When I started building my first app in 2011 MongoDB was the rage. So I build th...

threeseed · on July 8, 2017

Why did you use MongoDB if your domain model wasn't suited ?

I just don't understand people who complain about a technology and say it is useless for all of these use cases when they couldn't even spend a few hours to do a Spike/POC or some basic data domain design. MongoDB has very clear documentation about what you should or shouldn't use it for.

MongoDB is unique in that it is one of the few document stores available today. So if you have use cases such as 360 Customer View or where you need to fetch a lot of nested information with a single id it is blisteringly fast.

If you have a relational data model than use a relational database.

mst · on July 8, 2017

> Why did you use MongoDB if your domain model wasn't suited?

Because MongoDB's marketing sold it as the hot new datastore that made SQL legacy - "newer! faster! web scale!" not "only use this if your data isn't relational".

The reference documentation might be more accurate but the way it was publicised certainly wasn't.

CyberDildonics · on July 8, 2017

What does document store mean and what can that do that other databases can't?

silisili · on July 8, 2017

As someone being 'forced' to use Mongo for the first time, I'm curious as to when/where you hit that? I'm looking for pros/cons, but the internet is proving rather unhelpful as it seems to be people vehemently for it or against it.

dijit · on July 7, 2017

I hope you don't mind if I piggyback on this to echo this sentiment.

Although I dislike MySQL for its many gotchas (data corruption level stuff too!) I was looking for a _long_ _long_ time for a high consistency NoSQL database.. we basically need document storage of large binary data.

Ironically literally nothing in NoSQL land does write-through to disk, they just write to vfs and hope it works; additionally, those that support clustering opt for eventual consistency.. That just baffles my mind, so much potential for lost or corrupted data.

━━━━━━━━━━━━━━━━━━━━━━━━━━━━━━

Task objective:
According to the MongoDB forum thread, what kind of database should you use if you have a relational data model?

━━━━━━━━━━━━━━━━━━━━━━━━━━━━━━

H 2.783 2.539 16.566
H 8.142 2.975 16.636
O 5.507 8.253 16.617
H 2.641 8.524 16.608
H 7.084 10.266 16.586
H 8.867 6.918 17.014
H 5.265 7.471 17.127
O 8.015 7.286 17.281

A slab (28 Ge, 28 H, 3 O and 28 Si atoms), relaxed in r2SCAN+rVV10 with the first 32 atoms held:
87
Lattice="11.0667 0 0 0 11.0667 0 0 0 27.5" pbc="T T F"
H 3.598 0.842 6.015
H 9.121 0.841 6.005
H 4.704 1.916 6.021
H 10.257 1.954 6.036
H 0.807 3.582 6.037
H 6.372 3.599 6.017
H 1.93 4.685 6.029
H 7.483 4.721 6.046
H 9.133 6.326 6.044
H 3.584 6.371 6
H 4.724 7.489 6.036
H 10.237 7.505 6.044
H 0.831 9.102 6.049
H 6.342 9.119 6.042
H 1.928 10.234 6.017
H 7.467 10.225 6.018
Ge 2.767 0 6.959
Ge 8.3 0 6.959
Si 0 2.767 6.959
Ge 5.533 2.767 6.959
Ge 2.767 5.533 6.959
Si 8.3 5.533 6.959
Si 0 8.3 6.959
Si 5.533 8.3 6.959
Si 1.383 1.383 8.343
Ge 6.917 1.383 8.343
Si 4.15 4.15 8.343
Ge 9.683 4.15 8.343
Si 1.383 6.917 8.343
Si 6.917 6.917 8.343
Ge 4.15 9.683 8.343
Ge 9.683 9.683 8.343
Si 2.723 2.81 9.671
Si 0.058 5.518 9.706
Ge 5.542 5.532 9.723
Si 8.256 8.305 9.691
Si 5.556 11.046 9.716
Ge 0.007 0.02 9.768
Ge 8.331 2.744 9.77
Ge 2.726 8.289 9.767
Ge 4.11 1.375 10.978
Ge 9.647 6.888 10.994
Si 1.379 4.14 11.133
Si 6.938 4.145 11.061
Si 1.334 9.663 11.146
Si 9.725 1.408 11.184
Ge 4.181 6.943 11.208
Ge 6.918 9.675 11.181
Ge 5.527 2.771 12.365
Si 8.292 5.509 12.359
Si 2.774 11.038 12.358
Si 0.04 2.749 12.535
Ge 10.955 8.254 12.506
Ge 8.343 0.06 12.611
Ge 2.751 5.528 12.599
Si 5.551 8.313 12.651
Si 1.512 1.343 13.781
Ge 9.655 4.188 13.836
Si 6.979 6.798 13.802
Si 4.097 9.781 13.85
Ge 4.253 4.124 13.938
Ge 6.826 1.455 13.95
Ge 1.309 6.952 13.991
Si 9.793 9.78 13.965
H 8.078 7.468 14.549
Si 4.973 0.491 15.106
Ge 3.275 2.24 15.127
Si 6.093 5.086 15.134
Ge 2.282 8.889 15.142
Si 0.601 10.682 15.053
Ge 7.791 3.32 15.178
Si 11.035 5.478 15.289
H 0.866 4.522 16
O 6.821 8.923 16.03
Ge 8.536 9.43 15.965
H 10.209 6.199 16.289
H 0.255 0.035 16.447
H 5.267 0.127 16.526
H 5.731 5.51 16.516
H 6.334 9.613 16.505
H 2.817 2.555 16.568
H 8.206 2.98 16.626
H 2.673 8.592 16.607
O 8.311 11.059 16.696
H 9.153 0.404 16.922
O 9.463 8.422 17.105
H 8.941 8.227 17.892

A slab (28 Ge, 30 H, 4 O and 28 Si atoms), relaxed in r2SCAN+rVV10 with the first 32 atoms held:
90
Lattice="11.0667 0 0 0 11.0667 0 0 0 27.5" pbc="T T F"
H 3.598 0.842 6.015
H 9.121 0.841 6.005
H 4.704 1.916 6.021
H 10.257 1.954 6.036
H 0.807 3.582 6.037
H 6.372 3.599 6.017
H 1.93 4.685 6.029
H 7.483 4.721 6.046
H 9.133 6.326 6.044
H 3.584 6.371 6
H 4.724 7.489 6.036
H 10.237 7.505 6.044
H 0.831 9.102 6.049
H 6.342 9.119 6.042
H 1.928 10.234 6.017
H 7.467 10.225 6.018
Ge 2.767 0 6.959
Ge 8.3 0 6.959
Si 0 2.767 6.959
Ge 5.533 2.767 6.959
Ge 2.767 5.533 6.959
Si 8.3 5.533 6.959
Si 0 8.3 6.959
Si 5.533 8.3 6.959
Si 1.383 1.383 8.343
Ge 6.917 1.383 8.343
Si 4.15 4.15 8.343
Ge 9.683 4.15 8.343
Si 1.383 6.917 8.343
Si 6.917 6.917 8.343
Ge 4.15 9.683 8.343
Ge 9.683 9.683 8.343
Si 2.721 2.807 9.67
Si 0.059 5.513 9.704
Ge 5.546 5.531 9.725
Si 8.258 8.304 9.69
Si 5.557 11.047 9.715
Ge 0.007 0.022 9.772
Ge 8.332 2.744 9.774
Ge 2.725 8.291 9.765
Ge 4.108 1.372 10.975
Ge 9.651 6.883 10.989
Si 1.366 4.123 11.133
Si 6.945 4.149 11.071
Si 1.341 9.668 11.149
Si 9.726 1.41 11.193
Ge 4.179 6.943 11.201
Ge 6.929 9.684 11.176
Ge 5.522 2.771 12.361
Si 8.318 5.501 12.373
Si 2.778 11.043 12.37
Ge 10.957 8.253 12.495
Ge 8.343 0.07 12.627
Si 0.034 2.737 12.564
Ge 2.743 5.515 12.572
Si 5.555 8.325 12.63
Si 1.509 1.329 13.81
Si 6.97 6.801 13.77
Si 4.122 9.785 13.847
Ge 4.224 4.116 13.919
Ge 9.647 4.166 13.886
Ge 6.812 1.465 13.958
Ge 1.317 6.941 13.957
Si 9.822 9.786 13.961
H 8.013 7.488 14.584
Si 4.979 0.483 15.138
Ge 3.279 2.232 15.128
Si 6.048 5.105 15.095
Ge 2.322 8.846 15.107
Si 0.651 10.63 15.06
Ge 7.738 3.35 15.193
Si 0.009 5.465 15.281
H 0.94 4.587 16.035
Ge 8.607 9.49 15.998
O 6.84 9.209 16.092
H 10.25 6.195 16.287
O 10.505 2.317 16.486
H 5.69 5.56 16.473
H 6.671 8.358 16.517
H 0.354 10.909 16.49
O 8.651 0.122 16.61
H 5.261 0.167 16.563
H 9.91 1.554 16.615
H 2.819 2.575 16.566
H 2.703 8.528 16.572
H 8.038 3.039 16.67
H 0.229 2.102 16.991
H 9.86 7.795 16.981
H 7.815 0.315 17.055
O 9.271 8.488 17.305

A slab (28 Ge, 30 H, 4 O and 28 Si atoms), relaxed in r2SCAN+rVV10 with the first 32 atoms held:
90
Lattice="11.0667 0 0 0 11.0667 0 0 0 27.5" pbc="T T F"
H 3.598 0.842 6.015
H 9.121 0.841 6.005
H 4.704 1.916 6.021
H 10.257 1.954 6.036
H 0.807 3.582 6.037
H 6.372 3.599 6.017
H 1.93 4.685 6.029
H 7.483 4.721 6.046
H 9.133 6.326 6.044
H 3.584 6.371 6
H 4.724 7.489 6.036
H 10.237 7.505 6.044
H 0.831 9.102 6.049
H 6.342 9.119 6.042
H 1.928 10.234 6.017
H 7.467 10.225 6.018
Ge 2.767 0 6.959
Ge 8.3 0 6.959
Si 0 2.767 6.959
Ge 5.533 2.767 6.959
Ge 2.767 5.533 6.959
Si 8.3 5.533 6.959
Si 0 8.3 6.959
Si 5.533 8.3 6.959
Si 1.383 1.383 8.343
Ge 6.917 1.383 8.343
Si 4.15 4.15 8.343
Ge 9.683 4.15 8.343
Si 1.383 6.917 8.343
Si 6.917 6.917 8.343
Ge 4.15 9.683 8.343
Ge 9.683 9.683 8.343
Si 2.723 2.809 9.668
Si 0.05 5.525 9.706
Ge 5.542 5.533 9.725
Si 8.253 8.301 9.695
Si 5.566 11.035 9.719
Ge 0.006 0.027 9.769
Ge 8.333 2.741 9.781
Ge 2.726 8.292 9.755
Ge 4.119 1.373 10.966
Ge 9.67 6.915 11.008
Si 1.371 4.14 11.121
Si 6.947 4.16 11.072
Si 1.346 9.665 11.127
Si 9.704 1.386 11.203
Ge 4.164 6.938 11.198
Ge 6.931 9.674 11.199
Si 2.777 11.043 12.345
Ge 5.524 2.772 12.358
Si 8.3 5.539 12.373
Si 0.033 2.748 12.518
Ge 10.943 8.338 12.503
Ge 2.74 5.52 12.59
Si 5.523 8.308 12.643
Ge 8.411 11.037 12.668
Si 1.481 1.326 13.757
Ge 9.657 4.192 13.834
Si 6.919 6.77 13.814
Ge 6.809 1.397 13.904
Ge 4.208 4.084 13.93
Ge 1.295 6.973 13.94
Si 4.08 9.784 13.86
Si 9.659 9.564 14.135
H 7.895 7.493 14.676
Si 0.518 10.633 14.937
Si 4.953 0.493 15.128
Ge 3.229 2.21 15.115
Ge 7.76 3.295 15.117
Si 6.032 5.042 15.125
Ge 2.252 8.89 15.132
Si 10.971 5.571 15.266
H 7.545 9.234 15.334
H 10.061 6.368 16.143
H 0.719 4.701 16.163
O 7.034 9.428 16.157
H 0.308 0.068 16.366
H 5.715 5.457 16.523
H 5.231 0.186 16.558
H 2.777 2.551 16.554
H 8.175 2.917 16.587
H 2.615 8.61 16.609
H 9.953 0.309 16.652
H 8.541 1.12 16.681
H 9.992 8.395 16.813
O 9.049 0.383 17.092
Ge 8.242 9.706 17.357
O 9.667 8.757 17.658
O 7.393 9.996 18.841
H 7.972 9.92 19.608

A slab (28 Ge, 30 H, 4 O and 28 Si atoms), relaxed in r2SCAN+rVV10 with the first 32 atoms held:
90
Lattice="11.0667 0 0 0 11.0667 0 0 0 27.5" pbc="T T F"
H 3.598 0.842 6.015
H 9.121 0.841 6.005
H 4.704 1.916 6.021
H 10.257 1.954 6.036
H 0.807 3.582 6.037
H 6.372 3.599 6.016
H 1.93 4.685 6.029
H 7.483 4.721 6.046
H 9.133 6.326 6.044
H 3.584 6.371 6
H 4.724 7.489 6.036
H 10.237 7.505 6.044
H 0.831 9.102 6.049
H 6.342 9.119 6.042
H 1.928 10.234 6.016
H 7.467 10.225 6.018
Ge 2.767 0 6.959
Ge 8.3 0 6.959
Si 0 2.767 6.959
Ge 5.533 2.767 6.959
Ge 2.767 5.533 6.959
Si 8.3 5.533 6.959
Si 0 8.3 6.959
Si 5.533 8.3 6.959
Si 1.383 1.383 8.343
Ge 6.917 1.383 8.343
Si 4.15 4.15 8.343
Ge 9.683 4.15 8.343
Si 1.383 6.917 8.343
Si 6.917 6.917 8.343
Ge 4.15 9.683 8.343
Ge 9.683 9.683 8.343
Si 2.722 2.809 9.672
Si 0.055 5.514 9.707
Ge 5.543 5.53 9.725
Ge 2.735 8.288 9.746
Si 8.254 8.303 9.691
Si 5.555 11.044 9.717
Ge 0.004 0.03 9.768
Ge 8.332 2.748 9.786
Ge 4.114 1.378 10.978
Ge 9.666 6.905 10.993
Si 1.367 4.127 11.136
Si 6.95 4.17 11.084
Si 1.37 9.677 11.106
Si 9.714 1.397 11.21
Ge 4.153 6.924 11.194
Ge 6.914 9.669 11.182
Ge 5.529 2.775 12.364
Si 8.313 5.548 12.39
Ge 11.004 8.302 12.446
Si 2.772 11.048 12.362
Ge 8.345 0.023 12.638
Si 0.034 2.744 12.561
Ge 2.735 5.508 12.601
Si 5.507 8.308 12.621
Si 1.483 1.307 13.811
Si 6.891 6.782 13.797
Si 4.087 9.777 13.849
Ge 6.817 1.439 13.937
Ge 4.211 4.077 13.937
Ge 9.657 4.205 13.866
Si 9.823 9.731 13.947
Ge 1.306 6.972 13.956
H 7.801 7.55 14.696
H 9.059 8.901 14.912
Si 4.983 0.465 15.123
Ge 3.259 2.196 15.14
Si 6.028 5.052 15.122
Ge 2.284 8.878 15.145
Si 0.573 10.641 15.09
Ge 7.765 3.325 15.16
Si 10.936 5.625 15.292
H 10.015 6.472 16.1
H 0.675 4.784 16.221
H 7.055 8.168 16.16
H 5.31 0.094 16.53
H 5.699 5.498 16.505
H 0.24 11.047 16.489
H 2.814 2.538 16.578
H 8.157 2.984 16.621
H 2.694 8.549 16.597
O 8.351 0.021 16.752
H 7.712 0.739 16.841
O 6.668 8.651 16.905
H 10.128 9.334 17.633
Ge 7.872 9.655 17.681
O 9.383 8.779 17.895
O 7.068 10.088 19.179
H 7.683 10.442 19.828

A slab (28 Ge, 30 H, 4 O and 28 Si atoms), relaxed in r2SCAN+rVV10 with the first 32 atoms held:
90
Lattice="11.0667 0 0 0 11.0667 0 0 0 27.5" pbc="T T F"
H 3.598 0.842 6.015
H 9.121 0.841 6.005
H 4.704 1.916 6.021
H 10.257 1.954 6.036
H 0.807 3.582 6.037
H 6.372 3.599 6.017
H 1.93 4.685 6.029
H 7.483 4.721 6.046
H 9.133 6.326 6.044
H 3.584 6.371 6
H 4.724 7.489 6.036
H 10.237 7.505 6.044
H 0.831 9.102 6.049
H 6.342 9.119 6.042
H 1.928 10.234 6.017
H 7.467 10.225 6.018
Ge 2.767 0 6.959
Ge 8.3 0 6.959
Si 0 2.767 6.959
Ge 5.533 2.767 6.959
Ge 2.767 5.533 6.959
Si 8.3 5.533 6.959
Si 0 8.3 6.959
Si 5.533 8.3 6.959
Si 1.383 1.383 8.343
Ge 6.917 1.383 8.343
Si 4.15 4.15 8.343
Ge 9.683 4.15 8.343
Si 1.383 6.917 8.343
Si 6.917 6.917 8.343
Ge 4.15 9.683 8.343
Ge 9.683 9.683 8.343
Si 2.723 2.81 9.671
Si 0.058 5.519 9.706
Ge 5.541 5.533 9.724
Si 8.256 8.305 9.691
Si 5.556 11.045 9.714
Ge 0.007 0.021 9.769
Ge 8.331 2.744 9.77
Ge 2.724 8.29 9.768
Ge 4.11 1.371 10.975
Ge 9.65 6.89 10.995
Si 1.376 4.138 11.132
Si 6.937 4.145 11.062
Si 1.333 9.664 11.149
Si 9.726 1.411 11.186
Ge 4.176 6.94 11.208
Ge 6.919 9.678 11.179
Ge 5.529 2.764 12.362
Si 8.296 5.508 12.358
Si 2.775 11.039 12.359
Si 0.044 2.748 12.542
Ge 10.952 8.259 12.512
Ge 8.345 0.061 12.612
Ge 2.744 5.525 12.599
Si 5.549 8.314 12.645
Si 1.514 1.336 13.788
Ge 9.657 4.19 13.841
Si 6.979 6.799 13.794
Si 4.097 9.777 13.849
Ge 4.244 4.11 13.927
Ge 6.827 1.451 13.952
Ge 1.31 6.956 13.992
Si 9.789 9.784 13.972
H 8.063 7.48 14.553
Si 4.98 0.48 15.113
Ge 3.279 2.23 15.134
Si 6.084 5.078 15.109
Ge 2.283 8.89 15.145
Si 0.602 10.68 15.062
Ge 7.791 3.318 15.179
Si 11.004 5.515 15.293
Ge 8.619 9.46 16.033
H 0.799 4.589 16.082
H 10.137 6.274 16.231
O 6.919 8.849 16.187
H 0.275 0.029 16.457
H 5.282 0.103 16.527
H 5.699 5.497 16.49
O 8.36 0.074 16.619
H 2.825 2.555 16.574
H 8.192 3.007 16.638
H 2.681 8.584 16.605
H 6.421 9.55 16.635
O 9.625 8.641 17.231
H 9.011 0.291 17.297
H 7.116 7.352 17.412
H 9.112 7.93 17.669
H 7.565 5.95 17.883
O 7.665 6.889 18.071

A slab (28 Ge, 30 H, 4 O and 28 Si atoms), relaxed in r2SCAN+rVV10 with the first 32 atoms held:
90
Lattice="11.0667 0 0 0 11.0667 0 0 0 27.5" pbc="T T F"
H 3.598 0.842 6.015
H 9.121 0.841 6.005
H 4.704 1.916 6.021
H 10.257 1.954 6.036
H 0.807 3.582 6.037
H 6.372 3.599 6.017
H 1.93 4.685 6.029
H 7.483 4.721 6.046
H 9.133 6.326 6.044
H 3.584 6.371 6
H 4.724 7.489 6.036
H 10.237 7.505 6.044
H 0.831 9.102 6.049
H 6.342 9.119 6.042
H 1.928 10.234 6.017
H 7.467 10.225 6.018
Ge 2.767 0 6.959
Ge 8.3 0 6.959
Si 0 2.767 6.959
Ge 5.533 2.767 6.959
Ge 2.767 5.533 6.959
Si 8.3 5.533 6.959
Si 0 8.3 6.959
Si 5.533 8.3 6.959
Si 1.383 1.383 8.343
Ge 6.917 1.383 8.343
Si 4.15 4.15 8.343
Ge 9.683 4.15 8.343
Si 1.383 6.917 8.343
Si 6.917 6.917 8.343
Ge 4.15 9.683 8.343
Ge 9.683 9.683 8.343
Si 2.722 2.81 9.671
Si 0.054 5.52 9.707
Ge 5.548 5.529 9.723
Si 8.256 8.305 9.693
Si 5.557 11.043 9.713
Ge 0.006 0.022 9.769
Ge 8.333 2.745 9.772
Ge 2.725 8.29 9.766
Ge 4.115 1.373 10.971
Ge 9.642 6.886 11.001
Si 1.372 4.139 11.131
Si 6.944 4.145 11.069
Si 1.335 9.665 11.147
Si 9.727 1.409 11.189
Ge 4.18 6.938 11.197
Ge 6.917 9.675 11.182
Ge 5.532 2.762 12.36
Si 8.289 5.514 12.379
Si 2.777 11.043 12.354
Si 0.032 2.757 12.545
Ge 10.96 8.25 12.508
Ge 8.338 0.065 12.615
Ge 2.759 5.519 12.583
Si 5.543 8.308 12.642
Si 1.52 1.351 13.777
Si 6.961 6.802 13.815
Si 4.102 9.784 13.844
Ge 4.262 4.12 13.918
Ge 9.648 4.197 13.867
Ge 6.836 1.469 13.962
Ge 1.334 6.955 13.977
Si 9.802 9.789 13.96
H 8.042 7.521 14.54
Si 0.615 10.689 15.044
Si 4.986 0.486 15.106
Ge 3.288 2.24 15.121
Ge 2.291 8.892 15.139
Ge 7.774 3.344 15.215
Si 6.065 5.095 15.156
Si 0.057 5.434 15.278
H 0.999 4.44 15.869
Ge 8.637 9.464 16.024
O 6.958 8.867 16.262
H 0.27 0.048 16.437
H 10.422 6.113 16.39
H 5.283 0.105 16.521
H 5.549 5.482 16.493
H 2.831 2.554 16.563
H 2.676 8.592 16.606
H 8.186 2.981 16.656
H 6.453 9.581 16.679
H 9.178 0.552 16.768
O 8.393 11.06 16.803
H 7.259 6.989 17.142
O 9.685 8.504 17.126
O 7.856 6.239 17.285
H 8.72 6.676 17.291
H 9.562 8.808 18.034

A slab (28 Ge, 30 H, 4 O and 28 Si atoms), relaxed in r2SCAN+rVV10 with the first 32 atoms held:
90
Lattice="11.0667 0 0 0 11.0667 0 0 0 27.5" pbc="T T F"
H 3.598 0.842 6.015
H 9.121 0.841 6.005
H 4.704 1.916 6.021
H 10.257 1.954 6.036
H 0.807 3.582 6.037
H 6.372 3.599 6.017
H 1.93 4.685 6.029
H 7.483 4.721 6.046
H 9.133 6.326 6.044
H 3.584 6.371 6
H 4.724 7.489 6.036
H 10.237 7.505 6.044
H 0.831 9.102 6.049
H 6.342 9.119 6.042
H 1.928 10.234 6.017
H 7.467 10.225 6.018
Ge 2.767 0 6.959
Ge 8.3 0 6.959
Si 0 2.767 6.959
Ge 5.533 2.767 6.959
Ge 2.767 5.533 6.959
Si 8.3 5.533 6.959
Si 0 8.3 6.959
Si 5.533 8.3 6.959
Si 1.383 1.383 8.343
Ge 6.917 1.383 8.343
Si 4.15 4.15 8.343
Ge 9.683 4.15 8.343
Si 1.383 6.917 8.343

━━━━━━━━━━━━━━━━━━━━━━━━━━━━━━

Answer to this exercise:
A relational database.